Search code examples
c++11visual-c++mfcc-strings

Implementing tokenize function with CString


For the sake of learning, I'm trying to implement my own simple Tokenize function with CStrings. I currently have this file:

11111
22222
(ENDWPT)


222222
333333
(ENDWPT)
6060606
ggggggg
hhhhhhh
(ENDWPT)
iiiiiii
jjjjjjj
kkkkkkk
lllllll
mmmmmmm
nnnnnnn

Which I would like to be tokenized with the delimiter (ENDWPT). I coded the following function, which attempts to find the delimiter position, then add the delimiter length and extract the text to this position. After that, update a counter that is used so that the next time the function is called it begins searching for the delimiter from the previous index. The function looks like this:

bool MyTokenize(CString strText, CString& strOut, int& iCount)
{
    CString strDelimiter = L"(ENDWPT)";
    int iIndex = strText.Find(strDelimiter, iCount);

    if (iIndex != -1)
    {
        iIndex += strDelimiter.GetLength();
        strOut = strText.Mid(iCount, iIndex);
        iCount = iIndex;
        return true;
    }
    return false;
}

And is being called like so:

int nCount = 0;

while ((MyTokenize(strText, strToken, nCount)) == true)
{
    // Handle tokenized strings here
}

Right now, the function is splitting the strings in the wrong way, I think it is because Find() may be returning the wrong index. I think it should be returning 12, but it is actually returning 14??. I ran out of ideas, if anyone can figure this out I would really appreciate it.


Solution

  • If delimiter is found (iIndex) then read iIndex - iCount count, starting from (iCount). Then modify iCount

    if(iIndex != -1)
    {
        strOut = strText.Mid(iCount, iIndex - iCount);
        iCount = iIndex + strDelimiter.GetLength();
        return true;
    }
    

    The source string may not end with delimiter, it needs a special case for that.
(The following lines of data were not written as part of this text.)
Relaxed structures: I4/mmm TiAl3(112) on I-4 ZnGa2S4(100)

2 cells of TiAl3(112) on 1 of ZnGa2S4(100), with [1-10] along [010]; the film is strained by +2.2% and −2.2% in the plane and −0.1% along its normal. The learned potential PET-MAD placed the film on the substrate, for up to three pairs of terminations. DFT then relaxed up to 6 Å on each side of the interface, with the rest of the substrate held and the rest of the film rigid, and the same atoms of each slab alone.

The interface (36 Al, 14 Ga, 28 S, 12 Ti and 7 Zn atoms), relaxed in r2SCAN+rVV10:
97
Lattice="5.2788 0 0 0 10.3367 0 0 0 44.8" pbc="T T F"
S 1.373 1.212 6.656
S 3.924 3.956 6.769
Ga 2.604 2.518 7.897
Zn 0.304 0.399 8.38
Ga 4.95 4.748 8.492
S 3.95 6.545 9.409
S 3.9 1.396 9.516
S 1.371 3.785 9.501
S 1.383 8.983 9.453
Zn 2.616 5.214 10.835
Ga 0.016 7.769 10.809
Ga 2.666 10.332 10.8
S 1.312 1.339 12.073
S 4.01 3.832 12.112
S 3.907 8.981 12.146
S 1.33 6.544 12.208
Zn 0 0 13.451
Ga 2.639 2.584 13.451
Ga 0 5.168 13.451
S 3.942 6.524 14.711
S 3.976 1.356 14.831
S 1.26 3.813 14.788
S 1.38 8.981 14.754
Ga 2.639 0 16.091
Zn 2.639 5.168 16.091
Ga 0 7.753 16.091
S 1.302 1.356 17.35
S 4.019 3.813 17.393
S 3.899 8.981 17.427
S 1.337 6.524 17.47
Zn 0 0 18.73
Ga 2.639 2.584 18.73
Ga 0 5.168 18.73
S 3.937 6.554 19.958
S 1.391 8.946 19.999
S 3.973 1.339 20.115
S 1.251 3.811 20.064
Zn 2.552 5.266 21.335
Ga 2.695 10.24 21.349
Ga 0.004 7.751 21.362
S 4.055 3.915 22.513
S 1.232 1.152 22.595
S 1.233 6.527 22.797
S 3.991 8.983 22.769
Ga 2.622 2.593 23.563
Ga 4.803 5.447 24.166
Zn 0.521 9.906 24.299
S 1.441 4.011 24.96
S 3.817 1.223 25.088
Al 2.349 0.067 26.495
Al 2.629 5.408 26.562
Al 1.161 7.808 26.625
Al 3.875 7.825 26.749
Ti 5.233 5.226 26.765
Ti 5.104 0.042 26.853
Al 1.182 2.652 26.907
Al 3.889 2.842 26.859
Ti 2.518 9.02 28.893
Al 3.82 1.238 29.008
Ti 2.53 3.831 28.987
Al 1.23 6.403 28.992
Al 3.862 6.393 29.017
Al 1.17 1.188 29.1
Al 5.187 3.866 29.076
Al 5.16 8.944 29.064
Al 2.525 2.355 31.299
Ti 5.168 2.352 31.3
Al 1.215 4.938 31.301
Al 3.847 4.936 31.301
Al 2.525 7.523 31.299
Ti 5.168 7.52 31.3
Al 1.215 10.106 31.301
Al 3.847 10.104 31.301
Ti 2.529 0.879 33.579
Al 5.165 0.882 33.579
Al 1.208 3.463 33.581
Al 3.854 3.465 33.581
Ti 2.529 6.048 33.579
Al 5.165 6.05 33.579
Al 1.208 8.632 33.581
Al 3.854 8.634 33.581
Al 2.53 4.606 35.815
Al 2.53 9.774 35.815
Al 1.215 1.99 35.852
Al 3.844 1.99 35.855
Ti 5.17 4.562 35.899
Al 1.215 7.159 35.852
Al 3.844 7.158 35.855
Ti 5.17 9.73 35.899
Al 1.242 0.5 38.127
Al 3.818 0.498 38.129
Ti 2.53 3.153 38.052
Al 1.242 5.669 38.127
Al 3.818 5.666 38.129
Ti 2.53 8.321 38.052
Al 5.172 2.918 38.166
Al 5.172 8.086 38.166

The strained slab of I4/mmm TiAl3(112) alone (36 Al and 12 Ti atoms), relaxed in r2SCAN+rVV10:
48
Lattice="5.2788 0 0 0 10.3367 0 0 0 25.6" pbc="T T F"
Al 2.516 0.257 6.983
Al 2.516 5.426 6.984
Al 1.155 2.689 7.084
Al 3.877 2.69 7.084
Al 1.155 7.857 7.084
Al 3.877 7.858 7.084
Ti 5.155 0.058 7.2
Ti 5.155 5.226 7.2
Ti 2.515 3.818 9.314
Ti 2.516 8.986 9.314
Al 1.189 1.213 9.378
Al 3.841 1.214 9.378
Al 5.155 3.77 9.415
Al 1.189 6.382 9.378
Al 3.841 6.382 9.378
Al 5.155 8.939 9.415
Al 2.512 2.339 11.659
Ti 5.154 2.336 11.659
Al 1.202 4.923 11.661
Al 3.833 4.92 11.661
Al 2.512 7.508 11.659
Ti 5.154 7.505 11.659
Al 1.202 10.091 11.661
Al 3.833 10.089 11.661
Ti 2.515 0.864 13.939
Al 5.151 0.867 13.938
Al 1.194 3.448 13.94
Al 3.841 3.45 13.941
Ti 2.515 6.032 13.939
Al 5.151 6.035 13.938
Al 1.194 8.616 13.94
Al 3.841 8.618 13.941
Al 1.202 1.975 16.212
Al 3.831 1.974 16.214
Al 2.516 4.59 16.175
Al 1.202 7.143 16.212
Al 3.831 7.142 16.214
Al 2.516 9.758 16.175
Ti 5.157 4.546 16.259
Ti 5.157 9.715 16.259
Ti 2.517 3.137 18.412
Ti 2.517 8.305 18.412
Al 1.229 0.485 18.487
Al 3.805 0.482 18.489
Al 5.158 2.903 18.526
Al 1.229 5.653 18.487
Al 3.805 5.65 18.489
Al 5.158 8.071 18.526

    You can also pick better names to match the usage for CString::Mid(int nFirst, int nCount) to make it easier to understand. MFC uses camelCase coding style, with type identifiers in front of variables, which is unnecessary in C++, I'll avoid it in this example:

    bool MyTokenize(CString &source, CString& token, int& first)
    {
        CString delimeter = L"(ENDWPT)";
        int end = source.Find(delimeter, first);
    
        if(end != -1)
        {
            int count = end - first;
            token = source.Mid(first, count);
            first = end + delimeter.GetLength();
            return true;
        }
        else
        {
            int count = source.GetLength() - first;
            if(count <= 0)
                return false;
    
            token = source.Mid(first, count);
            first = source.GetLength();
            return true;
        }
    }
    
    ...
    
    int first = 0;
    CString source = ...
    CString token;
    while(MyTokenize(source, token, first))
    {
        // Handle tokenized strings here
    }